If Only I Couldthat feeling of hurting someone that trust and loved you 100% is probably the worse you'll ever encounter in your lifetime. I wish I could undo that very moment when i hurted him. no guy has ever treated me the way he did before, messing around with a married that i thought i was somehow ''in love'' with only because he did something no1 ever did to me before. but because of this i lost the respect of many persons around me, including my mother. if only i could undo this but a friend of mine who has always been there for me told me that i shouldn't live my life wit regrets, just look at it as mistakes and learn from then. if i had listened to her before non of this would've happen. i want to cry but its like i have no tears.
if only i could talk to him right now, if only i could see him right now, but i understand that he needs his ti,e apart because honestly i know how much he 's hurting right now and i wish i could take the pain away but unfortunately i cant. i hope he knows how much i still care for him, how much i still love him, how much i anticipate his calls. he came into my life at a point where i felt like giving up, he didn't care what others had to say about me, he'd be there when i needed him, he'd never hide anything from me, he'll always let me read his texts , answer his calls, anything but sleeping with a married man was something i couldn't come straight to him with even though i wanted to. nothing would thrill me more to get a text from him or a phone call. i just wish i had one more chance to make things right with my life, with him, with my mom, everyone. i feel like giving up right now but i still feel hope is there for me to carry on even though i dont feel it.i am soo sorry for all those that i've hruted especially that man's wife, she hates my guts but now i really get why. i wish i had a chance to make things right with her now. i still pray because i have great faith in the lord, n i know he'll make into a better person one of these days. i wish i had my mother to talk to to just let her now how sincerely sorry i am for causing this much pain. if only i hadn't break his heart like this. I want a complete do over in my life. I wish i could be somewhere so far from home to help me forget about the person i once was.

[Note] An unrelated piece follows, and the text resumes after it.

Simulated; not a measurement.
{"formula": "Be2TeSe", "space_group": "I-42d", "property": "point defect", "of": {"defect": "Te vacancy"}, "method": {"name": "r²SCAN supercell at one k-point, searched from several starting structures in PBEsol, corrected for its size, and set against HSE06's band edges", "program": "VASP 6.6.1, with our DFT code for the band edges and the permittivity, and pydefect 0.10.1 for the correction", "known_error": "Seven anion vacancies' levels were 0.6 eV from measured ones on average; formation energies were 0.5 eV off for Schottky and Frenkel pairs, nearly all in halides, and a like calculation of neutral oxygen vacancies was 0.8 eV off."}, "notes": ["The remaining notes are on the crystal's structure and ground state.", "The gap in r²SCAN is typically 20 to 30% too narrow, by our tests.", "With spin–orbit coupling a gap in r²SCAN is usually too narrow, so it needn't be nearer the real one than the gap without."], "caution": "Some of these results are doubtful; see the notes after them.", "structure": {"cell": {"a": 5.412, "c": 10.811}, "sites": [["Be", "8d", 0.2779, 0.25, 0.125], ["Te", "4a", 0, 0, 0], ["Se", "4b", 0, 0, 0.5]], "relaxed_in": "r²SCAN", "starting_structure": "a calculated one from the Alexandria database"}, "values": {"host_band_gap_eV": 2.95, "stable_charges": [2, 1, 0, -2], "transition_levels": [{"charges": "+2/+1", "above_valence_band_eV": 1.47, "below_conduction_band_eV": 1.49}, {"charges": "+1/0", "above_valence_band_eV": 1.69, "below_conduction_band_eV": 1.27}, {"charges": "0/-2", "above_valence_band_eV": 2.43, "below_conduction_band_eV": 0.52}], "formation_energy_with_fermi_level_at_valence_band_top_eV": {"+2": 0.48, "+1": 1.95, "0": 3.63, "-1": 6.31, "-2": 8.49, "-3": 11.86}, "formation_energy_with_fermi_level_in_mid_gap_eV": 3.42, "growth_for_these_energies": {"favours_the_defect": "most", "chemical_potentials_from_elements_at_0_K_eV": {"Te": -0.93}, "in_equilibrium_with": ["the phases into which the crystal would decompose, in its place", "elemental Be", "solid BeTe from the Materials Project"]}, "opposite_growth": {"chemical_potentials_from_elements_at_0_K_eV": {"Te": 0.0}, "in_equilibrium_with": ["the phases into which the crystal would decompose, in its place", "elemental Te"], "adds_to_formation_energy_eV": 0.93}, "unpaired_electrons": {"+2": 0, "+1": 1, "0": 0, "-2": 0}, "capture_of_a_carrier": {"charge_before": 2, "captures": "electron", "zero_phonon_line_eV": 1.49, "relaxation_energy_eV": 0.36, "mean_phonon_energy_meV": 28, "huang_rhys_factor": 12.9, "classical_barrier_to_nonradiative_capture_eV": 0.88, "emission_peak_if_radiative_eV": 1.13, "emission_width_at_300_K_eV": 0.34}}, "ground_state": {"method": "r²SCAN", "program": "our DFT code", "energy_above_hull_meV_per_atom": 28, "magnetic_order": "none"}, "notes_on_the_results": {"notes": ["Charges from +2 to −4 were calculated, in a supercell of 48 atoms whose images lie 10.1 Å apart. There, at one mean-value k-point, away from Γ, VASP relaxed 20 defect structures with PBEsol, and then, with r²SCAN, the best at each charge that the defect held. A relaxation stops, often at its first step in the second functional, once it is predicted to gain under 4 meV more in the first or 8 meV in the second, and that gain is counted. One that runs out of steps may have up to 50 meV left. The size correction (after Kumagai and Oba) uses a static permittivity of 8.0.", "Aligned by the mean electrostatic potential, HSE06's valence-band top lies 0.31 eV below r²SCAN's, and its conduction-band bottom 0.03 eV above r²SCAN's, whose gap is 2.62 eV with the supercell's settings. These values leave out spin–orbit coupling, which narrows the ground state's gap by 0.19 eV. Unless it is said below, a deep level stays put while those edges move, so its depth changes by that edge's shift.", "The level (0/−2) takes more than one electron at once (negative U), and there the charge −1 lies 0.25 eV higher.", "At a charge of +2, its 4 nearest Be (at first 2.43 Å away) move about 0.5 Å outwards. At a charge of +1, with one unpaired electron and 67% of the atoms' spin on four Be, its 4 nearest Be (at first 2.43 Å away) move about 0.2 Å outwards. At a charge of 0, its 4 nearest Be (at first 2.43 Å away) move about 0.15 Å inwards. At a charge of −2, one Be atom nearby moves 2.7 Å, into the empty site, and then has 3 Be at 2.10 to 2.18 Å.", "These energies put the crystal 28 meV per atom above its competing phases of other formulas, which is within the functional's error, so it is taken as level with them, which narrows the chemical potentials' range or fixes them.", "At a charge of +2 the defect can capture an electron from the conduction-band bottom, which frees 1.49 eV. The atoms then move, by 1.9 amu^½ Å in mass-weighted distance, and give 0.36 eV to phonons, so the emission peaks at 1.13 eV. Of that relaxation, 0.05 eV is the correction for the cell's size, mostly for the ions' polarisation beyond it. The motion and its forces are only those within the cell. By the forces that set off that motion, the phonons' mean energy is 28 meV, and so the Huang–Rhys factor is 13. That makes the band 0.24 eV wide at half its height in the cold, and 0.34 eV at 300 K. The two states' parabolas cross 0.88 eV up, which is the classical barrier to capture without light. Any error in HSE06's gap passes into these energies. Stiff modes rule the phonons' mean energy, so the Huang–Rhys factor is a lower bound. In our tests in GaN, this method's emission peaks were 0.15 to 0.9 eV too low.", "With the Fermi level at the valence-band top, the formation energy is 15.54 eV at a charge of −4. By these runs that charge is never stable, and in a larger cell the defect may not keep it.", "The size correction reaches 3.2 eV, so the energy at a charge of −2 and −3 is less sure. The charge +1 is stable by only 0.11 eV, which is within this method's error, so it may not be stable at all. At a charge of −2 it has in effect become Be on Te's site beside a vacancy of Be. No barrier to that change was calculated, so a plain vacancy may persist, with other levels. Only the nearest neighbours are listed, so longer bonds may be left out. HSE06 often makes so wide a gap too narrow, by a few tenths of an eV or, in the widest, by over 2 eV, so levels may lie further from one edge or both than is given, and one just inside the true gap may be missed. The edges' error also passes into the formation energies of charged states, and of those with a shallow or localised carrier."]}, "run_times": {"this_property": ["Our DFT code, r²SCAN single point (8 atoms, 75 k-points): 6 s on 4 vCPUs (Intel Xeon Platinum 8375C).", "Our DFT code, HSE06 single point with band energies (8 atoms, 75 k-points, bands at 1 k-point): 41 s on 16 vCPUs (AMD EPYC).", "Our DFT code, r²SCAN single point with band energies (8 atoms, 147 k-points, bands at 4 k-points): 9 s on 4 vCPUs (AMD EPYC).", "Our DFT code, r²SCAN DFPT Γ-point phonons, permittivity and Born charges with their ground state (8 atoms, 5×5×5 k-mesh, further k-points of its own for the field's response): 16 s on 16 vCPUs (AMD EPYC).", "pydefect, finite-size charge corrections, 24 runs: 2 to 3 s each on 4 vCPUs (AMD EPYC), summing to 55 s.", "Its runs, timed or not, include those on the perfect crystal, and any on an element, but not those behind its hull of competing phases."]}}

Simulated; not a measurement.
{"formula": "Si3N4", "space_group": "P31c", "property": "a dopant's or impurity's charge states, levels and formation energy", "of": {"defect": "Rh on Si's site", "site": ["Si", "6c", 0.082, 0.5124, 0]}, "series": ["Guests on Si's site in Si3N4 (P31c)", "Rh on Si's site in different crystals"], "results": {"r²SCAN": {"method": {"name": "r²SCAN supercell at one k-point, searched from several starting structures in PBEsol, corrected for its size, and set against HSE06's band edges, with the energies of the states that are stable or nearly so from a larger supercell of 168 atoms", "program": "VASP 6.6.1 for the supercells and the alignment of the band edges, and our DFT code for the host's permittivities, gap in HSE06 and competing phases, with our own scripts for the search, the relaxations and the size correction", "known_error": "As it's run here, against 33 measured levels of 4d and 5d metals on a site (21 in Si or Ge), this method was 0.18 eV off on average, or 14% of the gap (35% at worst), and mostly too high, where guessing mid-gap is 26% off. Any that it didn't find in the gap (5) count as at its edge. That passed our mark. The tests of the method as it's run here weren't blind: the calculation, and our rules for which values count, were refined after results on those cases had been seen, though nothing was fitted to them. Formation energies were checked only for 8 interstitial 3d metals in Si, and were 0.43 eV (16%) from measured ones on average, and mostly too low.", "formation_energies": "They are VASP's, all lowered by 0.07 eV, which is our DFT code's difference from it on single points at a charge of −1, each with its own elements. That is because VASP's PAW files here are lighter. At a charge of −5 the shifted energy still lies about 0.13 eV above our DFT code's."}, "values": {"host_band_gap_in_HSE06_eV": 6.13, "stable_charges": null, "transition_levels":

honestly to most persons who will read this you'll wonder how awful i was at such a young age but i am not a really bad person, just been in bad situations that tend to get the better of me most times in my life. i wanna make things right now in my life, turn a clean page to a fresh life. even if he never speaks to me again which i pray he does, i'll have to accept his decisions and move on with my life. I was thinking about him, thinking of me, thinking about us what we gonna be, open my eyes yeah it was only just a dream.if only i could undo all that happened to me in my life. if only i could. I want to u to know that am not living life, not eating right until ur here with me again.